Looking online, I see lots of web services and paid APIs that can do such a conversion, but I am looking to add the converter such that any Jekyll build does the conversion for me. Alternatively, rather than doing the conversion during a Jekyll build, it would do the conversion using a GitHub Actions workflow. Either way, I would prefer this to be an open-source solution.

Has anyone had any experience with this? I suppose it would not be incredibly difficult to create a converter since there are plenty of straightforward ways to strip markup language from a file, but if something already exists, I would appreciate using that.

Unfortunately, my searches have not pulled anything up on this matter so I am searching for the wrong thing or there is an approach I have not thought of :slight_smile:

Thanks!

I think you can do this within Jekyll.

So you want to turn

## My heading

- A
- B

Into

My heading

A
B

Maybe keep structure of bullet points?

Anyway you can do this in a layout. Say your post layout.

---
layout: nil
---
{{ content | markdownify | strip_html }}

That would render markdown in the body as HTML and then strip the tags to make it plain text.

You might do something as extra step before stripping HTML that uses replace. For example to add an extra line where is single newline or bullet point. To add in a literal dash inside each li tag.

My approach above replaces all posts with plain text versions in .html files still.

You could use a Ruby plugin based on Generators in the docs, to give you two outputs for each one. One traditional post like foo.html and another as foo.txt with only text by using my logic above.

1 Like

You could go a step further and use JSON instead of text to build a kind of API.

/api/posts/2020/01/02/foo.json
{ "content": "Body of the post.\nSecond line."}

I’d say a JSON API would be powerful. You could build a backend and then use a React app on the same or different domain to serve your content. Other people could load content of a given post on their frontend.

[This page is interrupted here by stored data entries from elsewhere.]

We ran r2SCAN on HfTaMo14 (space group Cmmm) and found that its number of 5d electrons per hafnium atom in filled states is 3.1, its mean energy of the filled hafnium 5d states measured from the Fermi level is -2.31 eV, its number of 5d electrons per tantalum atom in filled states is 3.9, its mean energy of the filled tantalum 5d states measured from the Fermi level is -2.46 eV, its number of 4d electrons per molybdenum atom in filled states is 5.2 and its mean energy of the filled molybdenum 4d states measured from the Fermi level is -2.72 eV.
We ran r2SCAN+rVV10 on SnGeTe2 (space group R-3m) and found that its number of 5s electrons per tin atom in filled states is 1.9, its centroid of the occupied Sn 5s PDOS (E_VBM = 0) is -6.65 eV, its number of 5p electrons per tin atom in filled states is 2.0, its number of 4s electrons per germanium atom in filled states is 1.9, its centroid of the occupied Ge 4s PDOS (E_VBM = 0) is -7.82 eV and its number of 4p electrons per germanium atom in filled states is 2.1.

{"compound": "PbCd₅S₂Se₄", "space_group": "No. 8", "method": "HSE06@PBE", "computed minimum direct energy gap [eV]": 2.180}
{"compound": "LaZnSbO", "space_group": "No. 129", "method": "DFT (PBE)", "density [g/cm^3]": 6.529, "avg. NN distance rNN [Å]": 2.580, "unit-cell parameter a [Å]": 4.246, "lattice constant c [Å]": 9.649, "mean distance between the antimony site and the 4 closest atoms [Å]": 2.744, "expt.": "a = 4.226, c = 9.538 Å (powder, 293 K, X-ray diffraction)"}
{"compound": "selenium (Se)", "space_group": "No. 152", "system": "-1% uniaxial strain along [0001]", "method": "optB88-vdW", "energy relative to the unstrained structure [meV/atom]": 0.463, "uniaxial stress (+ tensile, − compressive) [GPa]": -0.526}
{"compound": "L12 FePd₃", "method": "DFT (PBE)", "density [g/cm^3]": 10.60, "avg. NN distance rNN [Å]": 2.749, "unit-cell parameter a [Å]": 3.888, "mean distance between the iron site and the 12 closest atoms [Å]": 2.749, "expt.": "a = 3.849 Å"}
{"compound": "MoReSe₄", "space_group": "No. 187", "method": "rev-vdW-DF2", "volume [Å3/atom]": 20.2}
{"compound": "Hf₃Ti₂NbN₆", "space_group": "No. 38", "method": "PET-MAD-S 1.6 (machine-learned potential)", "volume [Å3/atom]": 10.9}
{"compound": "ScTiAl₂O₆", "space_group": "No. 146", "method": "DFT (PBEsol)", "volume [Å3/atom]": 9.6}
{"compound": "Cs3YI3Br3", "space_group": "R3m", "system": "at 1 GPa", "method": "DFT (PBEsol)", "computed minimum direct energy gap [eV]": 3.620}
{"compound": "vanadium monoselenide (VSe)", "space_group": "No. 63", "system": "+3% biaxial strain in the (001) plane", "method": "HSE06 hybrid DFT", "computed bandgap [eV]": 2.20}
{"compound": "ordered W₀.₅Mo₀.₅Te₂", "system": "2D slab, -1% uniaxial strain along a shortest lattice vector", "method": "DFT (PBEsol)", "work function [eV]": 4.41}
{"compound": "VW₃", "space_group": "No. 65", "system": "+2.4% biaxial strain in the (010) plane", "method": "DFT (PBEsol)", "volume [Å3/atom]": 15.4}
{"compound": "cubic silver(I) oxide", "method": "r2SCAN meta-GGA", "computed bandgap [eV]": 0.24, "expt.": "band gap 1.4 eV"}
{"compound": "hcp lithium metal", "space_group": "No. 194", "system": "+2% uniaxial strain along [11-20]", "method": "optB88-vdW", "lowest optical-branch frequency at the BZ center (negative for an imaginary mode) [1/cm]": 110.9}
{"compound": "BaSrHfTiO₆", "space_group": "No. 216", "method": "DFT (PBEsol)", "volume [Å3/atom]": 13.1}
{"compound": "lead metastannate (PbSnO₃)", "space_group": "No. 38", "system": "+2.25% biaxial strain in the (010) plane, other dimensions held", "method": "DFT (PBEsol)", "energy relative to the unstrained structure [meV/atom]": 11.54, "direction-averaged in-plane stress σip (positive for tension) [GPa]": 6.016}
{"compound": "tin carbide (SnC)", "space_group": "No. 186", "method": "DFT (PBEsol)", "remark": "without LO-TO splitting", "highest-frequency Γ mode without LO–TO splitting [1/cm]": 646}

If you are happy with JSON approach, you can save yourself a lot of trouble around making a plugin and dealing with paths of text files which only contain a bit of data. And figuring out how to paths all those paths available like in a site map.

You could out a single data.json file at the root of your repo. With frontmatter and liquid. You can iterate through all posts and pages in your repo and output them as items in the list. Or as a hash, using path as a key.

The content field for each item can use the conversion approach in my first comment.

The result will be larger than many small files, but still reasonable for even a 100 posts because it is next and not styling.

It will be convenient to build and then on the other side to consume that single file. Using a single known path.

You can also more easily use it as a search index. Or page index for a React app. Or Next.js or whatever which reads pages from JSON data.

I have a gist to get you going. I’d help with the code or a proof of concept if you like.

2 Likes

Thank you for the thoughts. I had been thinking if there is a post called “2021-01-01-my-blog.md”, there would be a new “2021-01-01-my-blog.txt”. However, your idea of doing a JSON output to a single file might be easier and more straightforward. Okay, I will look into this idea before I go too deep down the rabbit hole. Also, I like the idea of not having a lot of extra files.

Thanks for the idea!

To clarify,

.md file would build as .html
And a generator would make the .txt at the same path (or another path)

If you start with naming your post .txt with frontmatter then it should output as .txt (but only one file). It might also not be recognized as a post if Jekyll needs .md for posts. But pages should be fine with any 3extension.

If you use data.json with frontmatter, it will build as a file data.json as well, keeping the extension. I’ve tested this out before.

Glad to help. Hope one of my ideas works out

@BillRaymond I put together this gist for you after local testing.

I forgot about the limitation where Jekyll filters can’t render Liquid expressions. So you’re going to need to use a plugin if you want to evaluate {{ }} or {% %}.